Slower using 2 GPUS than just one

Hi guys, I’ve just tried to run my network with two gpus, and here is my code:

if use_gpu:
    model = nn.DataParallel(model)
    model = model.cuda()

criterion = nn.CrossEntropyLoss()
optimizer_ft = optim.SGD(model.parameters(), lr=0.001, momentum=0.9)
exp_lr_scheduler = lr_scheduler.StepLR(optimizer_ft, step_size=7, gamma=0.1)

def Tensor2Variable_CEL(input, label):
    input = Variable(input).cuda().float()
    label = Variable(label).cuda().long()
    return input, label

def train_model(model, criterion, optimizer, scheduler, num_epochs):
    for epoch in range(num_epochs):
        print('Epoch {}/{}'.format(epoch+1, num_epochs))
        print('-' * 10)
        since = time.time()

        for (input, label) in train_loader:
            # prepare datas
            input, label = Tensor2Variable_CEL(input, label)
            # run the model
            output = model(input)
            loss = criterion(output, label)

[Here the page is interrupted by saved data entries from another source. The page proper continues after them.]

DFT results

compound; symmetry; system; theory; remark; result
Y3C2; P-3m1; (11-20) facet, slab thickness = 7.2 Å; PET-MAD-S 1.6 (machine-learned potential); -; surface energy 1.5 J/m^2
In4N3P; P3m1; Cd-on-In substitution (CdIn) (site 2 of 4), 1 out of 16; DFT-r2SCAN; doubtful; energy of substitution 0.9 eV
SbTeBr; P3m1; atomically thin sheet, number of layers: 1; r²SCAN+D3(BJ); -; "average nearest-neighbor distance 2.982 Å; geometric thickness (center to center of the outermost atoms) 3.516 Å; lattice parameter a 4.187 Å"
MgMnC2O6; R-3; Fe substituting for Mn, 1 in 4; PBEsol+DMFT; -; "maximum long-time d-shell magnetic moment in the paramagnetic phase 4.864 μB; largest unscreened (instantaneous) d-shell local moment 4.878 μB"
Fe7PdB4; Immm; short dopant–dopant distance; DFT-HSE06; doubtful: it includes the strain energy of another functional's geometry; binding energy Eb of the defect pair (negative for attraction) 0.093 eV
Ca2Rh3As; R-3m; neutral B interstitial (B_i), 24-atom supercell; DFT-r2SCAN; -; displacement d_max of the most displaced host atom 0.612 Å
SnZnSSe; P3m1; atomically thin sheet, N = 2 layers; r²SCAN+rVV10; -; cleaving energy 0.3 J/m^2
marcasite-type RuN2; -; -; rSCAN; -; density of states N(E) averaged over approximately EF ± 0.4 eV 0.450 states/eV per atom
In5AlSb6; P3m1; neutral Li interstitial (Li_i), 36-atom host supercell, chemical potentials taken from the elemental phases; DFT-r2SCAN; doubtful; defect formation enthalpy ΔHf -0.1 eV
Ta2PdSe6; C2/m; neutral Pd-on-Se antisite (site 3 of 3), 27-atom cell, from the pure elements; rVV10; -; defect formation enthalpy ΔHf 1.4 eV
Zr3Ti2N5; I4/mmm; -; r²SCAN+D3(BJ)-ATM; -; V/N 11 Å³/atom
La2IrAg; R-3m; (11-20) facet, slab thickness = 8.4 Å; DFT-r2SCAN; -; "average nearest-neighbor distance 2.857 Å; slab thickness d between the centres of the outermost atoms 6.800 Å; minimum nearest-neighbour distance 2.730 Å"
GaAlSTeSe; P1; -; DFT-PBEsol; -; V/N 26 Å³/atom
Rh3In4; R-3m; -; HSE12s; -; calculated VBM–CBM gap 0.0 eV
Au2Cu3In; P-62m; -; PET-OMat-S (machine-learned potential); -; ΔEf 0.0 eV/atom
NbVSb4; Cm; (010) facet, slab thickness = 3.6 Å; DFT-HSE06; -; magnetic moment 0.2 Bohr magnetons per atom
| Formula | Symmetry | Theory | Result |
|---|---|---|---|
| Fe2Cr3O8 | R3m | optB88-vdW | net moment 0.4 μB/atom |
| Lu3C2 | P-3m1 | r2SCAN+SOC | density of states within about 0.2 eV of the Fermi level 0.399 states/eV per atom |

PbFeF5 [C2/c, no. 15] / r2SCAN+U / nearest neighbours (Fe–F): 1.89 Å / nearest neighbours (Pb–F): 2.39 Å
Ba2TeI [R-3m, no. 166] / r2SCAN+rVV10 / nearest neighbours (Ba–Te): 3.41 Å / nearest neighbours (Ba–I): 3.56 Å
Ca2La4As3N2 [I4/mmm, no. 139] / r2SCAN+rVV10 / nearest neighbours (Ca–N): 2.33 Å / nearest neighbours (La–N): 2.46 Å / nearest neighbours (Ca–As): 2.94 Å / nearest neighbours (La–As): 3.20 Å
FeRh3 [I4/mmm, no. 139] / DFT (r2SCAN) / nearest neighbours (Fe–Rh): 2.66 Å / nearest neighbours (Rh–Rh): 2.67 Å
ScFe6Ge6 [Cmcm, no. 63] / DFT (r2SCAN) / nearest neighbours (Fe–Ge): 2.49 Å / nearest neighbours (Ge–Ge): 2.56 Å / nearest neighbours (Sc–Ge): 2.77 Å
ordered PdGe0.5Si0.5 [Pmn2_1, no. 31] / DFT (r2SCAN) / nearest neighbours (Pd–Si): 2.43 Å / nearest neighbours (Pd–Ge): 2.51 Å
Zr2NiPd3Al2 [P3m1, no. 156] / DFT (r2SCAN) / nearest neighbours (Ni–Al): 2.51 Å / nearest neighbours (Pd–Al): 2.55 Å / nearest neighbours (Zr–Pd): 2.75 Å / nearest neighbours (Zr–Ni): 2.76 Å
Cs2ZnOs(CN)6 [Fm-3m, no. 225] / DFT (r2SCAN) / nearest neighbours (C–N): 1.17 Å / nearest neighbours (Os–C): 2.02 Å / nearest neighbours (Zn–N): 2.12 Å / nearest neighbours (Cs–N): 3.79 Å
CeThIr2P2 [P-3m1, no. 164] / DFT (r2SCAN) / nearest neighbours (Ir–P): 2.39 Å / nearest neighbours (Ce–P): 3.02 Å / nearest neighbours (Th–Ir): 3.05 Å
K4OIBr [I4mm, no. 107] / r2SCAN+rVV10 / nearest neighbours (K–O): 2.53 Å / nearest neighbours (K–I): 3.43 Å / nearest neighbours (K–Br): 3.44 Å
Ba2HfTe4 [P21/m] / r2SCAN+rVV10 / nearest neighbours (Hf–Te): 2.70 Å / nearest neighbours (Ba–Te): 3.47 Å
Ga2Se2S [I4_1md, no. 109] / r2SCAN+rVV10 / nearest neighbours (Ga–S): 2.23 Å / nearest neighbours (Ga–Se): 2.41 Å
FeAl3 [Cmcm] / DFT (r2SCAN) / nearest neighbours (Fe–Al): 2.37 Å
FeCo2Ni5 [Pbam, no. 55] / DFT (r2SCAN) / nearest neighbours (Co–Ni): 2.45 Å / nearest neighbours (Ni–Ni): 2.45 Å / nearest neighbours (Fe–Co): 2.47 Å
Cs5NaBr6 [C2/m, no. 12] / r2SCAN+rVV10 / nearest neighbours (Na–Br): 3.15 Å / nearest neighbours (Cs–Br): 3.52 Å
double perovskite Sr2CrSbO6 [C2/m, no. 12] / r2SCAN+U / nearest neighbours (Sb–O): 1.97 Å / nearest neighbours (Cr–O): 2.00 Å / nearest neighbours (Sr–O): 2.53 Å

{"compound": "Mg4PbS3Se2", "space_group": "Imm2, orthorhombic", "method": "HSE06", "E_form [eV/atom]": -1.25}
{"compound": "W2S3Se", "space_group": "R3m", "system": "R3m order with 5% unlike pairs", "method": "PET-OMAD-S+D3(BJ) (machine-learned potential)", "E_form [eV/atom]": -0.91}
{"compound": "MoV3C4", "space_group": "Imma, orthorhombic", "method": "HSE06", "remark": "doubtful: it includes the strain energy of another functional's geometry", "E_form [eV/atom]": -0.37}
{"compound": "A15 Mo3Ge", "method": "r2SCAN", "E_form [eV/atom]": -0.16, "experimental value": "formation enthalpy = -21 kJ/mol"}
{"compound": "Y2Ru3Au", "space_group": "R-3m", "method": "r2SCAN", "E_form [eV/atom]": -0.40}
{"compound": "Cu3SbTe4", "space_group": "C2/m, monoclinic", "method": "r2SCAN", "E_form [eV/atom]": 0.00}
{"compound": "Ni2Pt7", "space_group": "Fmmm", "method": "HSE06", "remark": "doubtful", "E_form [eV/atom]": -0.24}
{"compound": "C14H10Al2Cl4O4", "space_group": "P-1", "method": "HSE06+D3(BJ)", "E_form [eV/atom]": -0.63}
{"compound": "Zn2Au4ScMg", "space_group": "R3m, rhombohedral", "system": "ordered R3m structure with 75% unlike-atom pairs", "method": "MACE-MPA-0 (machine-learned potential)", "E_form [eV/atom]": -0.49}
{"compound": "Al2CuAgAu4", "space_group": "R-3m, rhombohedral", "method": "r2SCAN", "E_form [eV/atom]": -0.24}
{"compound": "PbHgSe", "space_group": "P4/nmm, tetragonal", "method": "WC", "E_form [eV/atom]": -0.33}
{"compound": "Rh2Ru2WNb", "space_group": "Imm2, orthorhombic", "method": "RPA@r2SCAN", "E_form [eV/atom]": 0.12}
{"compound": "HgPb2SeTe2", "space_group": "I4/mmm, tetragonal", "method": "OFR2", "remark": "doubtful: it includes the strain energy of another functional's geometry", "E_form [eV/atom]": -0.31}
{"compound": "Rh3Co4Ag", "space_group": "Cm", "method": "PET-OMat-S (machine-learned potential)", "E_form [eV/atom]": 0.15}
{"compound": "CuSr8N4", "space_group": "R-3m, rhombohedral", "method": "r2SCAN", "E_form [eV/atom]": -0.60}
{"compound": "In4Ga2N3As3", "space_group": "P3m1", "method": "WC", "remark": "doubtful: it includes the strain energy of another functional's geometry", "E_form [eV/atom]": 0.01}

Calculated properties

Ba2YBiO6 (barium yttrium bismuth oxide) (#201)
functional: DFT (r2SCAN)
Bi–O nearest-neighbor distance: 2.09 angstrom
Y–O nearest-neighbor distance: 2.22 angstrom
Ba–O nearest-neighbor distance: 2.86 angstrom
DFT results

Crystal; Space group; Functional; Result
MnFeW₂O₈; P2/c, monoclinic; r²SCAN+U; "maximum local moment m_max 4.19 μB; spontaneous magnetization 0.08 T; energy gain of the FM state over the most stable alternative spin configuration -6 meV per magnetic atom"
LiCr2O4; Imma; r²SCAN; "maximum local moment m_max 2.11 μB; spontaneous magnetization 0.95 T; absolute value of the spin polarization at E_F 100 %; energy gain of the FM state over the most stable alternative spin configuration 5 meV per magnetic atom"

First-principles data

| Formula | Functional | Result |
|---|---|---|
| 9 µm of 4H-Al3GaN4, doped to 2e15 cm⁻³ | Band-to-band tunnelling model with HSE06 gap and PBE momentum matrix elements | log10 of the tunnelling current at breakdown -14.2 A/cm² |
| compound BCl3 at 120 degrees C | B3LYP-D3(BJ) | saddle energy on oxide 0.34 eV; reaction energy on oxide -0.72 eV |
DFT results

VOF3 (Imm2) | r2SCAN+rVV10 | bulk elastic modulus 31 GPa
AgPt3O4 (Pm-3n) | r²SCAN | bulk elastic modulus 224 GPa
cubic RaB6 (Pm-3m) | r2SCAN+rVV10 | bulk elastic modulus 149 GPa
orthorhombic MgLiN (Pnma) | r²SCAN | bulk elastic modulus 104 GPa
orthorhombic Nb2B3 (Cmcm) | r²SCAN | bulk elastic modulus 288 GPa
MgZn2SnPN5 (P21) | r2SCAN+rVV10 | bulk elastic modulus 166 GPa
trigonal Sn2AuRh (P-3m1) | r²SCAN | bulk elastic modulus 119 GPa
orthorhombic ZnMgSiO4 (Imma) | r²SCAN | bulk elastic modulus 201 GPa
NiPtZn3Si (F-43m) | r²SCAN | bulk elastic modulus 153 GPa
hexagonal Al3Ca (P63/mmc) | r²SCAN | bulk elastic modulus 63 GPa
wolframite-type TaGaO4 | r²SCAN | bulk elastic modulus 224 GPa
rhombohedral Pd2MgLi2 (R-3m) | r²SCAN | bulk elastic modulus 68 GPa
monoclinic Re2BiO6 (C2/c) | r²SCAN | bulk elastic modulus 163 GPa
Mg6B14O25(PO4)Cl (F23) | r²SCAN | bulk elastic modulus 148 GPa
tetragonal BeHgS2 (I-42d) | r²SCAN | bulk elastic modulus 76 GPa
rhombohedral AlSiSe (R-3m) | r2SCAN+rVV10 | bulk elastic modulus 39 GPa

Compound  Symmetry  Functional  Remark  Result
LaH2I  R-3m  r2SCAN+D3(BJ)  -  c33 38.98 GPa; c44 9.13 GPa; Poisson's ratio from the Hill-averaged bulk and shear moduli 0.239
Pd₁₅AgSn₄  P4/mmm  r2SCAN meta-GGA  -  c33 204.0 GPa; c44 65.51 GPa; Poisson's ratio from the Hill-averaged bulk and shear moduli 0.370; polycrystalline longitudinal elastic wave velocity vl 4.464 km s⁻¹; polycrystalline transverse sound velocity 2.028 km s⁻¹; θD from elastic constants 270.6 K
tetragonal Lu₂Ge₂O₇  -  DFT (PBEsol)  -  c33 280.0 GPa; c44 47.92 GPa; Poisson's ratio from the Hill-averaged bulk and shear moduli 0.314; polycrystalline longitudinal elastic wave velocity vl 5.697 km s⁻¹; polycrystalline transverse sound velocity 2.969 km s⁻¹; θD from elastic constants 425.9 K
Sc₄AgNi₂Mg  R3̄m  r2SCAN meta-GGA  -  c33 117.1 GPa; c44 23.80 GPa; Poisson's ratio from the Hill-averaged bulk and shear moduli 0.366; polycrystalline longitudinal elastic wave velocity vl 4.987 km s⁻¹; polycrystalline transverse sound velocity 2.294 km s⁻¹; θD from elastic constants 292.2 K
Y2TiIr3  P4/mmm  r2SCAN meta-GGA  -  c33 292.2 GPa; c44 59.70 GPa; Poisson's ratio from the Hill-averaged bulk and shear moduli 0.325; polycrystalline longitudinal elastic wave velocity vl 4.519 km s⁻¹; polycrystalline transverse sound velocity 2.302 km s⁻¹; θD from elastic constants 292.1 K
BaWPO6  P312  r2SCAN meta-GGA  -  c33 133.5 GPa; c44 36.08 GPa; Poisson's ratio from the Hill-averaged bulk and shear moduli 0.321; polycrystalline longitudinal elastic wave velocity vl 5.543 km s⁻¹; polycrystalline transverse sound velocity 2.847 km s⁻¹; θD from elastic constants 396.0 K
PbZrO₃  R3̄  HSE06 hybrid DFT  doubtful: it relaxed to a cell whose proportions differ from the given one's by over 8%  c33 4.74 GPa; c44 4.65 GPa; Poisson's ratio from the Hill-averaged bulk and shear moduli 0.240; polycrystalline longitudinal elastic wave velocity vl 2.811 km s⁻¹; polycrystalline transverse sound velocity 1.645 km s⁻¹; θD from elastic constants 204.1 K
ordered Mg₀.₅Cd₀.₅Se  P4̄m2  HSE06 hybrid DFT  -  c33 60.89 GPa; c44 24.25 GPa; Poisson's ratio from the Hill-averaged bulk and shear moduli 0.347; polycrystalline longitudinal elastic wave velocity vl 4.032 km s⁻¹; polycrystalline transverse sound velocity 1.953 km s⁻¹; θD from elastic constants 216.1 K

Computed values

Within rev-vdW-DF2, Hg3(SO4)S2 in R3m is found to have a volume of 27.8 Å3/atom.
Within r2SCAN meta-GGA, Li2PbGeS4 in I-42m is found to have a theoretical density of 4.18 g/cm^3, a formation energy with respect to competing phases of -14 meV/atom and an energy of cohesion of 3.66 eV/atom. In the lab, it shows a density of 4.244 g/cm³ (tetragonal, 173 K, calculated from X-ray cell).
Within r2SCAN+rVV10, silver selenite in P31m is found to have a conduction-band effective mass of 0.65 m0.
Pd2AgH2 in P3m1 was studied in isotropic Eliashberg theory in PBEsol, where its isotropic Migdal–Eliashberg critical temperature equals 0.1 K.
Within r2SCAN meta-GGA, BaMn2N2 in I4/mmm is found to have a volume of 14.6 Å3/atom.
Within optB88-vdW, Ge5Te4I2 in Cm is found to have a volume of 30.6 Å3/atom.
LaGaTeO6 in P312 was studied in r2SCAN meta-GGA, where its theoretical density equals 5.96 g/cm^3, its formation energy with respect to competing phases equals -32 meV/atom and its energy of cohesion equals 5.14 eV/atom.
Within r2SCAN meta-GGA, RbB2F7 in P1 is found to have a total (electronic + ionic) dielectric constant of 4.5.
Cs2TlAgBr6 in Fm-3m was studied in optB86b-vdW, where its theoretical density equals 5.13 g/cm^3, its formation energy with respect to competing phases equals -1 meV/atom and its N(EF) equals 0.23 per eV per atom.
magnesium oxalate in P2_1/c was studied in HSE06 hybrid DFT, where its E_f equals -1.70 eV/atom. Measurements on MgC2O4 (phase not stated) find a formation enthalpy of -1269 kJ/mol (298 K).
RbGaBr2F2 in P4/mmm (temperature: 300) was studied in Boltzmann equation in PET-MAD, on a structure that the potential relaxed and DFT didn't, where its mean LTC at 300 K (phonon Boltzmann equation, machine-learned force field) equals 3.22 W/mK, its lattice contribution to the thermal conductivity at 300 K, maximum over all directions (Boltzmann transport, machine-learnt potential) equals 3.83 W/mK, its smallest eigenvalue of κ_lat (ML potential, phonon BTE, T = 300 K) equals 1.99 W/mK, its lattice thermal conductivity anisotropy ratio κ_max/κ_min at 300 K (BTE, machine-learned potential) equals 1.92, its isotropic average of κl at 300 K in the absence of isotopic disorder (MLFF-based Boltzmann transport calculation) equals 3.24 W/mK and its average phonon linewidth-to-frequency ratio at 300 K from the Boltzmann transport equation with a machine-learned interatomic potential equals 3.3 %.
KNN in R3m was studied in r2SCAN, of the electrons alone, at long wavelengths, where its refractive index equals 2.196 and its optical anisotropy Δn equals 0.094. When Na0.5K0.5NbO3 (alloy, Amm2) is measured, the refractive index is 2.23 (film, at 670 nm, along c, 298 K, approximate value, waveguide refractometry).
DFT results

PBEsol predicts that orthorhombic hafnium iridium germanide (HfIrGe) (Pnma) has a bulk modulus B of 213 GPa. r²SCAN predicts that a (10-10)-oriented surface of hexagonal yttrium indium nitride (Y$_{2}$InN) (P6$_{3}$/mmc) has a work function φ of 3.13 eV. r²SCAN predicts that thortveitite-type In$_{2}$O$_{7}$Si$_{2}$ has a ΔE$_{f}$ of -2.51 eV atom⁻¹. r2SCAN+U predicts that a neutral vanadium vacancy ($\mathrm{Vac_{V}}$) in monoclinic barium vanadium oxide (BaV$_{4}$O$_{9}$) (P2/c) (V-rich) has a formation energy of 4.64 eV. r²SCAN predicts that monoclinic Ba$_{8}$GeO$_{72}$Te$_{7}$W$_{16}$ (Cm) has a mean atomic volume of 14.8 Å^3/atom. r2SCAN, harmonic gives tetragonal scandium zirconium nitride (ScZr$_{4}$N$_{5}$) (I4/m) a r2SCAN wavenumber of the lowest Γ-point optical phonon (negative when imaginary) of 175 cm-1, a highest Γ-point phonon frequency without LO-TO splitting (r2SCAN) of 508 cm-1, a DFT (r2SCAN) frequency of the lowest-lying period-doubling lattice mode (imaginary taken as negative) of 131 cm-1, a largest imaginary phonon frequency (r2SCAN, given as negative, 0 if none) of 0 cm-1, a highest phonon frequency calculated with r2SCAN of 523 cm-1 and an average phonon frequency (r2SCAN) of 341 cm-1. r²SCAN gives a (111)-oriented surface of tetragonal La$_{5}$CuAg$_{4}$ intermetallic (P4/mmm) a γ$_{surf}$ of 0.88 J m⁻². r²SCAN gives a dilute Ge impurity in A15 Mo$_{3}$Si a solution energy of Ge on the Si site of -0.62 eV, a ΔH$_{sol}$(Ge on Si site) at saturation of 0.01 eV, a ΔV per Ge-for-Si substitution of 1.8 Å³ and a binding energy E$_{bind}$ of the Ge–vacancy pair (Ge on the Si sublattice) of 0.16 eV. r²SCAN predicts that orthorhombic scandium hafnium titanium nitride (Sc$_{7}$Hf$_{16}$TiN$_{16}$) (Fmmm) has a ΔE$_{f}$ of -1.58 eV atom⁻¹. OFR2 gives Zr3C2 (R-3m) a mean atomic volume of 15.6 Å^3/atom. r²SCAN predicts that a (10-10)-oriented surface of trigonal cesium palladium carbide (Cs$_{2}$PdC$_{2}$) (P-3m1) has a γ$_{surf}$ of 0.21 J m⁻². r2SCAN+rVV10 predicts that a (010)-oriented surface of orthorhombic AsS$_{6}$Sb$_{3}$ (Pmc2$_{1}$) has a γ$_{surf}$ of 0.34 J m⁻².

DFT results

r²SCAN+U run on trigonal Ba₂AlCr₂F₁₁ in #145 finished: theoretical density = 4.55 g/cm³, energy relative to competing phases = 31 meV/atom
r²SCAN run on rhombohedral barium orthovanadate (Ba₃V₂O₈) in #166 finished: theoretical density = 5.16 g/cm³, E_coh = 6.08 eV/atom; vs experiment: density = 5.14 g/cm³ (hexagonal, 298 K)
r²SCAN+U run on rhombohedral Tl₂NiMn₂O₆ in #148 finished: theoretical density = 6.27 g/cm³, energy relative to competing phases = -14 meV/atom
r²SCAN run on monoclinic Nb₃VO₈ in #8 finished: theoretical density = 4.74 g/cm³, E_coh = 6.65 eV/atom
r²SCAN run on hexagonal ZrCoSn in #189 finished: theoretical density = 8.44 g/cm³, energy relative to competing phases = 20 meV/atom, E_coh = 5.00 eV/atom, D(E_F) = 0.22 per eV per atom
r²SCAN run on tetragonal MnGa₂ in #123 finished: theoretical density = 6.60 g/cm³, energy relative to competing phases = 19 meV/atom, E_coh = 3.13 eV/atom, D(E_F) = 0.50 per eV per atom
r²SCAN run on cubic Co₃SnB in #221 finished: theoretical density = 8.87 g/cm³, energy relative to competing phases = 136 meV/atom, E_coh = 4.71 eV/atom, D(E_F) = 0.39 per eV per atom
r²SCAN+U+rVV10 run on orthorhombic VWO₄ in #60 finished: theoretical density = 7.84 g/cm³, energy relative to competing phases = 47 meV/atom, D(E_F) = 0.06 per eV per atom
revTPSS run on Mn3Pd5 in Cmmm finished: theoretical density = 10.14 g/cm³, D(E_F) = 0.47 per eV per atom
r²SCAN run on orthorhombic Mg₂GeSiN₄ in #31 finished: theoretical density = 3.83 g/cm³, energy relative to competing phases = 55 meV/atom, E_coh = 4.89 eV/atom
r²SCAN run on Rb2Sr(CO3)2 in R-3m finished: theoretical density = 3.61 g/cm³, energy relative to competing phases = 5 meV/atom, E_coh = 5.38 eV/atom
r²SCAN run on Al4C2SeS in I-4 finished: theoretical density = 3.19 g/cm³, energy relative to competing phases = 8 meV/atom, E_coh = 5.02 eV/atom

Crystal & Space group & Functional & Result \\
\hline
S1 Sc6 Se2 Te3 & C2 & PET-OMAD-S (machine-learned potential) & E$_{f}$ -1.49 eV per atom \\
Cr1 Mo4 & I4/m & r2SCAN & electronic density of states near the Fermi level (within about 0.4 eV) 0.655 states/eV per atom \\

First-principles data

* Ni5SbTe2 in I4/mmm, P = 8 GPa: TM density of states within about 0.2 eV of the Fermi level 0.675 states/eV per atom
* tetragonal MnN, (001) biaxial strain, ε = +0.8%: rev-vdW-DF2+SOC density of states within about 0.4 eV of the Fermi level 0.477 states/eV per atom, largest spin moment on one atom 3.140 μB, largest orbital moment on one atom, in size 0.003 μB; vs experiment: unstrained MnN (θ, tetragonally distorted rocksalt, I4/mmm): ordered moment 3.3 μB (for Mn, 298 K, neutron powder diffraction)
A carbon interstitial defect adjacent to a nitrogen interstitial defect in diamond cubic Si [#227] (charge 0, spin 1/2, about Cs symmetry, nucleus: Si with 1 C at 1.79 Å and 3 Si at 2.33 to 2.39 Å, 1.79 Å from the atom with the most spin) was studied in HSE06 hybrid DFT, where its ∫(ρ↑ − ρ↓) dV over the atom's Voronoi cell equals 0.014 electrons, its site-projected net spin of s character (PAW sphere) equals -0.004 electrons, its spin-up minus spin-down p occupation in the atom's PAW sphere equals -0.010 electrons and its d contribution to the site's PAW-sphere spin magnetisation equals 0.012 electrons.
Within PBEsol on HSE06 geometries, a substitutional oxygen impurity at the carbon site in 3C-SiC [#216] (3C polytype, charge +1, spin 1/2, about Td symmetry, nucleus: Si with 3 C at 1.84 Å and 1 O at 2.02 Å, with the most spin, mean of 4 alike) (remark: the cell is far too small for this state) is found to have a ∫(ρ↑ − ρ↓) dV over the atom's Voronoi cell of 0.034 electrons.
Within PBEsol on HSE06 geometries, a carbon interstitial defect in m-HfO2 (charge +3, spin 1/2, about C1 symmetry, nucleus: Hf with 7 O at 2.03 to 2.23 Å and 1 C at 2.62 Å, 2.62 Å from the atom with the most spin) (remark: this charge is never the stable one) is found to have a ∫(ρ↑ − ρ↓) dV over the atom's Voronoi cell of 0.009 electrons.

        test_model(model, criterion)

        time_diff = time.time() - since
        print('epoch complete in {:0.6f}'.format(time_diff))

But what shocked me was that it’s much slower than before I didn’t use nn.DataParallel(model), i.e. just use one gpu in one epoch. Without model = nn.DataParallel(model), every epoch takes about 15 seconds while with it takes about 30 seconds. Except the model = nn.DataParallel(model), I didn’t change anything on my network or training process. Is there anything I did wrong? Thanks in advance.

1 Like


The multi-gpu performance will depend a lot on how much work the gpu has to do. were you fully using one gpu already? How much data do you transfer to the gpus when forwarding?
Multi-gpu comes at the cost of model synchronization, if your model is small, this cost will be larger than the time to perform the forward pass itself.


I had a similar problem while trying to train my network on two GPUs, but I ended up using only one GPU per model and using the other GPU to test out changes in my model and/or parameters.
Since my model was relatively small, I guess i was suffering from the cost of model synchronization mentioned by @albanD.